Approvals & Authorizations (Preventive)
- Written policies and procedures
- Limits to authority
- Supporting documentation
- Question unusual items
- No "rubber stamps"
- No signing of blank forms
Authorization is the delegation of authority that may be general or specific. Giving a department permission to expend funds from an approved budget is an example of general authorization. Specific authorization applies to individual transactions: it requires the signature or electronic approval of a transaction by a person with approval authority.
Approval of a transaction means that the approver has reviewed the supporting documentation and is satisfied that the transaction is appropriate, accurate and complies with applicable laws, regulations, policies and procedures.
- Approvers should review supporting documentation, question unusual items and make sure that necessary information is present to justify the transaction. Most are reviewed on a post-audit basis.
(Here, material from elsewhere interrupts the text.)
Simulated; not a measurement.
{"formula": "Zn7P10", "space_group": "Fdd2", "property": "effective masses", "method": {"name": "r²SCAN without spin–orbit coupling or phonons, as the bare bands' conductivity masses, averaged over each edge's carriers at 300 K", "program": "The DFT code and BoltzTraP2 26.3.1", "known_error": "In our tests against HSE06 with spin–orbit coupling, r²SCAN's mean masses were 8% off for the electrons of 12 semiconductors and 13% off for the holes of nine, which were mostly too light."}, "notes": ["A carrier's mass is the harmonic mean over directions.", "The distance to the next band is the least at one k-point, among the states within 0.1 eV of the edge.", "Coordinates of k are in the reciprocal axes of the conventional cell.", "The remaining notes are on the crystal's structure and ground state.", "The gap in r²SCAN is typically 20 to 30% too narrow, by our tests."], "structure": {"cell": {"a": 21.507, "b": 26.074, "c": 4.36}, "sites": [["Zn", "8a", 0, 0, 0], ["Zn", "16b", 0.0002, 0.2019, 0.4709], ["Zn", "16b", 0.1117, 0.2896, 0.6666], ["Zn", "16b", 0.1204, 0.4226, 0.2698], ["P", "16b", 0.036, 0.1376, 0.821], ["P", "16b", 0.0416, 0.0611, 0.6375], ["P", "16b", 0.0439, 0.4402, 0.8615], ["P", "16b", 0.0497, 0.3696, 0.5967], ["P", "16b", 0.0798, 0.2482, 0.2149]], "relaxed_in": "r²SCAN", "starting_structure": "a calculated one from the Materials Cloud three-dimensional crystals database, as copied in the data set Massive Atomic Diversity"}, "values": {"electron_mass_mₑ": 0.52, "electron_masses_by_direction_mₑ": {"along c": 0.35, "along b": 0.64, "along a": 0.74}, "electron_density_of_states_mass_mₑ": 0.83, "effective_density_of_conduction_states_at_300_K_per_cm3": 1.9e+19, "conduction_bottom_at": "near k = (1, 1, 0.08)", "distance_to_the_next_conduction_band_eV": 0.04, "hole_mass_mₑ": 1.1, "hole_masses_by_direction_mₑ": {"along a": 0.69, "along b": 1.5, "along c": 1.6}, "hole_density_of_states_mass_mₑ": 1.8, "effective_density_of_valence_states_at_300_K_per_cm3": 5.8e+19, "valence_top_at": "near k = (0, 0, 0.41)", "distance_to_the_next_valence_band_eV": 0.04}, "ground_state": {"method": "r²SCAN", "program": "dft", "energy_above_hull_meV_per_atom": 71, "magnetic_order": "none"}, "run_times": {"this_property": ["r²SCAN single point with band energies, 6 runs (34 atoms, 24 k-points): from 22 s (bands at 25 k-points) to 2.4 min (bands at 320 k-points) on 16 vCPUs (AMD EPYC), summing to 10 min.", "r²SCAN single point with band energies (34 atoms, 24 k-points, bands at 2 k-points): 31 s on 4 vCPUs (AMD EPYC).", "BoltzTraP2, band interpolation and Boltzmann transport (34 atoms, 8 bands, 627 irreducible k-points): 8 s on 4 vCPUs (AMD EPYC).", "Together these used 2.7 vCPU-hours."]}}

- Signing blank forms should never be allowed.
Levels of Approval
Approval authority may be linked to specific dollar levels. Transactions that exceed the specified dollar level would require approval from a higher authority. A department's approval levels should be specified in a departmental policies and procedures manual or an accountability matrix.
- Under no circumstance should an approver tell someone to sign the approver's name on the approver's behalf.
- Similarly, under no circumstance should an approver with electronic approval authority share the password with another person.
- To ensure proper segregation of duties, the person initiating a transaction should not be the person who approves the transaction.